“Mobile First.”  OK, we all get it.  Look what’s happening on Facebook, as the majority of its usage has rapidly transitioned to mobile, throwing at least a wrench  into its browser-based ad model for the time being.  Google, Zynga, etc. the impact is huge and clear.  Apple seems to be the only one in consumer internet to have made a clean, clear jump from the desktop to mobile.  And leaders like Groupon and Square started in mobile, in whole or in part.

And look at PC sales: they plummeted -8.3 in Q3, according to the Wall Street Journal.

It does seem like “Mobile First” is what all the cool kids keep saying in SaaS now as their Design Principle.  It certainly sounds good.  And if your app truly is simple at least on the front-end — it’s clearly the way to go.

But:

  • The thing is SaaS is at least three years behind the consumer web.
  • And simple isn’t everything in SaaS, at least in the enterprise.  SaaS also has to at least cover the minimum level of complexity necessary to meet its core business process roles.
  • And the average SaaS worker, the average SaaS user’s, job is still data entry.  Enter data into Taleo for your performance review.  Enter data into Salesforce about your prospects.  Enter data into NetSuite or your bookkeeping or ERP or whatever system.  Data entry for now not only remains the purview of the desktop due to that being the optimal UX+UI (keyboard + large monitor), but also because most employees in data-entry roles still spend most of their time sitting at a desk, not on the road.

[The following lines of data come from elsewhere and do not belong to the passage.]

Relaxed structures: GeNO2

In GeNO2, one Ge atom in 8 (site 2 of 2) was replaced by P, Ga or As. All runs used one cell of 32 atoms, in which the atoms and the lattice relaxed.

GeNO2 (Pm), relaxed in rVV10:
{"group": "Pm", "cell": {"a": 4.976, "b": 3.018, "c": 8.056, "beta": 105.59}, "sites": [["Ge", "1a", 0.603, 0, 0.2375], ["Ge", "1a", 0.9916, 0, 0.9801], ["N", "1a", 0.1281, 0, 0.575], ["N", "1a", 0.3561, 0, 0.6326], ["O", "1a", 0.3639, 0, 0.0266], ["O", "1a", 0.9345, 0, 0.1905], ["O", "1b", 0.5688, 0.5, 0.3512], ["O", "1b", 0.8643, 0.5, 0.8645]]}

GeNO2 (Pm), relaxed in r2SCAN+D3(BJ):
{"group": "Pm", "cell": {"a": 4.921, "b": 2.972, "c": 8.189, "beta": 104.37}, "sites": [["Ge", "1a", 0.601, 0, 0.2329], ["Ge", "1a", 0.9993, 0, 0.9856], ["N", "1a", 0.1255, 0, 0.5661], ["N", "1a", 0.3443, 0, 0.6387], ["O", "1a", 0.3665, 0, 0.0326], ["O", "1a", 0.9288, 0, 0.1853], ["O", "1b", 0.5648, 0.5, 0.3409], ["O", "1b", 0.8801, 0.5, 0.8759]]}

Ga substituting for Ge (site 2 of 2) in GeNO2 (Pm), 1 in 8, spin-polarized, relaxed in rVV10:
32
Lattice="-4.9758 6.0424 -0.0007 -4.9758 -6.0424 -0.0007 2.8033 0 7.797" pbc="T T T"
O -3.191 0 0.144
O -3.231 -3.092 0.214
O -8.178 0 0.202
O -3.231 3.092 0.214
O -5.73 -2.998 1.466
O -5.654 0 1.488
O -0.722 0 1.453
O -5.73 2.998 1.466
Ge -2.482 0 1.798
Ge -2.511 -3.039 1.886
Ge -2.511 3.039 1.886
Ga -7.469 0 2.013
O -2.914 -1.486 2.686
O -2.914 1.486 2.686
O -2.944 -4.449 2.826
O -2.944 4.449 2.826
N -5.575 -3.054 4.465
N -5.578 0 4.455
N -0.603 0 4.452
N -5.575 3.054 4.465
N -4.559 0 4.88
N 0.41 0 4.893
N -4.61 -2.998 4.999
N -4.61 2.998 4.999
O -2.562 -4.531 6.73
O -2.532 -1.511 6.734
O -2.532 1.511 6.734
O -2.562 4.531 6.73
Ge -2.186 -3.024 7.63
Ge -7.13 0 7.613
Ge -2.165 0 7.642
Ge -2.186 3.024 7.63

Ga substituting for Ge (site 2 of 2) in GeNO2 (Pm), 1 in 8, spin-polarized, relaxed in r2SCAN+D3(BJ):
32
Lattice="-4.9496 5.9538 -0.0246 -4.9496 -5.9538 -0.0246 2.826 0 7.9162" pbc="T T T"
O -3.145 0 0.147
O -3.237 -3.156 0.249
O -8.172 0 0.235
O -3.237 3.156 0.249
O -5.73 -3.01 1.412
O -5.589 0 1.427
O -5.73 3.01 1.412
O -0.755 0 1.461
Ge -2.486 0 1.778
Ge -2.485 -2.998 1.857
Ge -2.485 2.998 1.857
Ga -7.285 0 2.062
O -2.918 -1.472 2.617
O -2.918 1.472 2.617
O -2.876 -4.385 2.793
O -2.876 4.385 2.793
N -5.583 0 4.342
N -5.472 -3.008 4.47
N -0.633 0 4.489
N -5.472 3.008 4.47
N 0.377 0 4.906
N -4.706 0 4.994
N -4.564 -2.958 5.076
N -4.564 2.958 5.076
O -2.471 -4.473 6.878
O -2.405 -1.496 6.889
O -2.405 1.496 6.889
O -2.471 4.473 6.878
Ge -2.12 -2.986 7.77
Ge -2.062 0 7.772
Ge 2.778 0 7.785
Ge -2.12 2.986 7.77

As substituting for Ge (site 2 of 2) in GeNO2 (Pm), 1 in 8, spin-polarized, relaxed in rVV10:
32
Lattice="-4.9441 6.1408 0.0041 -4.9441 -6.1408 0.0041 2.7777 0 7.7929" pbc="T T T"
O -3.172 -3.022 0.153
O -3.272 0 0.184
O -3.172 3.022 0.153
O -8.106 0 0.318
O -0.75 0 1.445
O -5.653 -3.109 1.46
O -5.754 0 1.53
O -5.653 3.109 1.46
Ge -2.462 -2.996 1.805
Ge -2.503 0 1.803
Ge -2.462 2.996 1.805
As -7.489 0 2.033
O -2.897 -1.494 2.692
O -2.897 1.494 2.692
O -2.928 -4.424 2.763
O -2.928 4.424 2.763
N -5.525 -3.092 4.498
N -5.545 0 4.536
N -0.642 0 4.548
N -5.525 3.092 4.498
N -4.512 -3.066 4.937
N -4.518 0 4.942
N 0.41 0 4.887
N -4.512 3.066 4.937
O -2.477 -4.617 6.737
O -2.477 4.617 6.737
O -2.615 -1.535 6.776
O -2.615 1.535 6.776
Ge -2.152 -3.068 7.615
Ge -7.08 0 7.642
Ge -2.152 3.068 7.615
Ge -2.255 0 7.651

In our personal lives, by contrast, no one wants to spend any time at their desk.  We want to sit in bed or a Lazy-Boy, with a big glass of Pinot Noir, poking at our iPads while simultaneously checking our Android/iPhones.

So I think “Mobile First” is interesting.  It promotes some general good ideas in UX/UI — try to make it simple enough to at least work on an iPad.  And in the enterprise, BYOD alone has blurred the boundaries between consumer and enterprise user expectations in unexpected ways.

But taking this too far can do a disservice to all the customers that care #1 about function and #2 about business process and workflow.  You can end up with a product, or product extensions, that are too basic to really meet the customer needs.  And/or, you can put an insufficient amount of your scarce resources against your mobile use cases vs. the less trendy desktop/laptop ones.

Mobile Always may be the better mantra in SaaS.  But Always First, in 2012?  Like everything else in life – it’s more complex than that.